Check the three statements here against the email about the xfs extent allocation patch, giving yes or no for each along with the deciding words, quoted exactly from the email.
1. The email was sent on a Friday in May 2019.
2. The email is addressed to Brian Foster in its "To" line.
3. The {offset, size} tuples are bucketted after they are generated.

TEXT EXCERPT:
=-=-=
Re: [PATCH v2 00/11] xfs: rework extent allocation

From: Brian Foster <bfoster@redhat.com>
To: Dave Chinner <david@fromorbit.com>
Cc: linux-xfs@vger.kernel.org
Subject: Re: [PATCH v2 00/11] xfs: rework extent allocation
Date: Fri, 31 May 2019 13:11:36 -0400	[thread overview]
Message-ID: <20190531171136.GA26315@bfoster> (raw)
In-Reply-To: <20190525224317.GZ29573@dread.disaster.area>

On Sun, May 26, 2019 at 08:43:17AM +1000, Dave Chinner wrote:
> On Fri, May 24, 2019 at 08:00:18AM -0400, Brian Foster wrote:
> > On Fri, May 24, 2019 at 08:15:52AM +1000, Dave Chinner wrote:
> > > On Thu, May 23, 2019 at 08:55:35AM -0400, Brian Foster wrote:
> > > > Hmmm.. I suppose if I had a script that
> > > > just dumped every applicable stride/delta value for an inode, I could
> > > > dump all of those numbers into a file and we can process it from there..
> > > 
> > > See how the freesp commands work in xfs_db - they just generate a
> > > set of {offset, size} tuples that are then bucketted appropriately.
=-=-=
DATA EXTRACTS:
O 4.953 4.89 23.603
O 7.999 6.21 23.88
O 10.842 10.492 23.976
O 10.491 7.345 24.052
O 6.872 1.72 24.178
O 10.002 4.148 24.218

A periodic cell (Al52F2O147Si35, charge +1, net moment 1 μB), relaxed in r2SCAN:
236
Lattice="11 0 0 0 11 0 0 0 24.3453" pbc="T T T"
Al 2.385 8.401 0.029
Al 5.363 1.003 0.121
Al 2.509 2.909 0.138
O 2.883 6.339 0.191
Si 7.129 7.413 0.238
O 4.189 8.703 0.347
O 1.055 1.953 0.369
Si 8.906 5.151 0.407
O 4.085 2.164 0.512
Al 6.01 4.811 0.585
O 2.37 10.289 0.594
Al 0.869 0.217 0.75
Al 10.528 2.812 0.842
O 7.662 4.346 1.149
O 9.46 1.534 1.182
O 6.077 6.54 1.182
Al 9.86 7.762 1.198
O 8.099 8.308 1.233
O 9.554 6.04 1.643
Al 3.833 10.018 1.589
O 5.142 0.194 1.734
O 1.868 7.991 1.687
O 2.647 3.707 1.771
Al 2.394 6.313 1.923
O 5.446 4.112 2.088
Al 4.18 2.948 2.181
O 10.929 3.553 2.401
O 0.617 10.873 2.505
Al 8.511 1.266 2.558
O 10.517 8.533 2.575
Al 7.422 9.095 2.805
Al 1.257 9.199 2.846
O 7.498 10.838 2.778
Al 5.45 6.778 2.913
Al 7.136 4.106 2.999
Al 10.328 5.155 2.989
O 1.21 5.544 2.976
O 5.816 8.464 2.959
O 7.09 2.27 3.108
Al 1.529 3.688 3.196
O 3.704 6.438 3.176
O 3.068 9.881 3.167
Al 5.932 0.86 3.253
O 4.415 1.989 3.641
O 8.764 4.383 3.697
Al 0.315 0.882 3.916
O 1.652 2.005 3.913
O 9.593 1.358 3.969
O 6.362 5.611 3.957
O 8.394 8.401 4.08
O 10.156 6.28 4.324
Al 10.197 8.008 4.306
O 2.779 4.07 4.448
O 0.965 8.578 4.494
Al 3.037 5.763 4.749
Al 3.86 10.307 4.666
O 5.551 10.841 4.688
Al 3.152 2.343 5.003
Al 9.123 5.199 5.339
Al 9.385 2.385 5.396
O 10.861 3.312 5.425
O 0.24 10.904 5.46
O 2.998 0.542 5.615
O 3.559 8.823 5.604
Al 6.203 5.944 5.774
Al 7.878 8.227 5.775
O 4.366 5.745 5.875
Al 1.871 8.358 5.935
O 8.354 3.662 6.066
O 8.011 6.404 6.053
O 1.966 6.608 6.065
O 6.102 7.741 6.126
O 7.972 10.044 6.125
Al 6.498 0.044 6.227
O 9.833 8.358 6.191
Al 9.698 10.424 6.426
Al 1.588 0.165 6.586
O 9.466 1.233 6.73
O 6.541 1.675 6.652
O 3.48 2.97 6.731
O 10.316 5.489 6.715
Al 4.739 8.543 6.864
Al 10.956 3.922 7.033
O 6.061 4.607 7.046
Al 7.092 3.188 7.168
Al 4.293 4.55 7.299
O 1.669 9.514 7.335
O 5.633 9.99 7.281
Al 9.774 6.908 7.584
O 1.215 1.475 7.682
Al 1.772 5.962 7.723
O 1.498 4.236 7.767
O 10.097 10.492 8.208
Al 10.461 1.355 8.294
Al 2.465 2.77 8.298
O 10.077 3.137 8.371
O 3.412 5.868 8.402
O 0.441 6.948 8.452
O 3.996 8.733 8.495
O 8.763 8.116 8.559
O 8.704 5.699 8.751
O 7.331 3.33 8.971
O 4.22 3.649 9.028
Al 2.442 9.393 8.98
Al 5.671 9.584 9.016
Al 8.887 9.726 9.165
Al 8.953 4.058 9.369
Al 7.7 6.982 9.396
O 7.298 10.286 9.451
O 6.168 7.875 9.605
O 5.077 0.166 9.676
O 2.512 10.899 9.846
Al 5.817 3.656 9.858
O 1.901 2.609 9.994
O 10.747 1.15 10.109
Al 3.716 5.305 10.167
Al 0.619 6.936 10.216
O 1.635 5.434 10.34
O 1.882 8.212 10.276
O 5.602 5.289 10.438
Al 6.617 0.665 10.509
O 8.246 1.28 10.7
Al 1.515 1.038 10.921
O 9.716 4.16 10.943
F 9.492 10.04 10.859
Al 4.011 10.891 11.049
O 3.954 6.843 11.144
O 7.751 6.753 11.13
O 10.255 7.432 11.114
Si 9.632 0.697 11.191
O 5.93 2.452 11.154
Al 5.823 6.973 11.234
Al 1.514 3.804 11.283
Si 2.928 8.029 11.583
O 3.293 4.125 11.696
O 3.763 9.334 11.747
F 0.817 10.731 11.826
O 5.811 10.952 11.945
O 3.131 1.027 12.063
Si 9.015 7.17 12.107
O 0.881 2.39 12.267
O 7.613 4.005 12.402
O 0.922 5.124 12.442
Si 9.174 4.386 12.46
Si 6.428 2.987 12.661
O 9.776 0.957 12.75
O 2.013 7.491 12.797
O 5.986 7.764 12.796
O 9.29 5.885 13.025
O 8.529 8.38 13.05
Si 3.687 4.02 13.294
Si 10.718 2.113 13.404
O 5.286 3.891 13.367
Si 6.066 0.267 13.515
O 6.856 1.7 13.538
O 9.904 3.481 13.559
Si 1.679 6.1 13.559
Si 3.219 1.117 13.701
Si 7.053 8.441 13.794
O 3.068 2.708 14.02
O 3.04 5.331 14.013
O 6.836 10.026 14.149
O 4.637 0.538 14.203
O 2.12 0.226 14.452
O 0.624 6.365 14.709
O 0.084 1.685 14.894
O 7.093 7.712 15.232
Si 1.05 0.603 15.606
O 0.261 10.321 16.133
Si 10.968 6.49 16.185
O 9.798 5.398 16.418
O 10.337 7.962 16.409
O 1.807 1.296 16.825
Si 6.889 7.825 16.833
O 1.172 6.255 17.215
O 5.41 7.287 17.205
Si 10.694 9.3 17.251
O 7.111 9.398 17.285
O 7.805 6.698 17.543
O 8.178 1.161 17.599
O 1.74 3.734 17.655
Si 8.847 5.489 17.745
O 3.23 8.334 17.912
O 8.204 3.987 17.951
O 9.46 9.945 18.044
Si 1.877 2.211 18.133
Si 7.979 10.564 18.071
Si 1.889 5.233 18.227
O 3.442 5.693 18.243
Si 4.24 7.115 18.276
O 0.725 8.926 18.419
Si 8.023 2.492 18.589
O 3.313 1.978 18.846
O 9.775 6.047 18.958
Si 2.212 8.976 18.986
O 0.755 1.732 19.224
O 6.533 2.254 19.218
O 2.595 10.499 19.265
O 7.297 10.737 19.543
O 1.142 5.244 19.673
O 4.743 7.257 19.829
Si 3.336 0.762 19.921
O 9.065 2.404 19.852
Si 6.341 0.919 20.141
O 4.839 0.361 20.209
Si 10.696 5.727 20.255
O 2.35 8.083 20.331
Si 0.814 1.382 20.825
O 9.762 4.683 21.049
Si 3.687 7.506 21.044
O 2.404 1.218 21.194
Si 9.59 3.118 21.225
O 0.004 0.074 21.295
O 0 6.833 21.358
O 0.071 2.575 21.618
O 6.631 1.313 21.653
O 3.395 6.184 21.912
O 4.308 8.624 22.034
O 9.908 8.959 22.132
O 8.548 2.853 22.43
Si 10.115 10.498 22.539
Si 0.015 7.859 22.59
O 8.698 0.242 22.72
Si 7.72 1.516 22.811
O 1.522 8.357 22.905
O 2.493 4.066 23.245
Si 3.438 5.359 23.296
Si 5.052 9.148 23.334
O 5.115 10.72 23.368
O 6.466 8.364 23.503
O 4.965 4.9 23.61
O 8.001 6.222 23.876
O 10.503 7.326 24.034
O 10.825 10.489 23.977
O 6.891 1.731 24.182
O 10.015 4.172 24.216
=-=-=
SOLUTION TO THIS TASK:
1. Yes: "Date: Fri, 31 May 2019 13:11:36 -0400"
2. No: "To: Dave Chinner <david@fromorbit.com>"
3. Yes: "set of {offset, size} tuples that are then bucketted appropriately."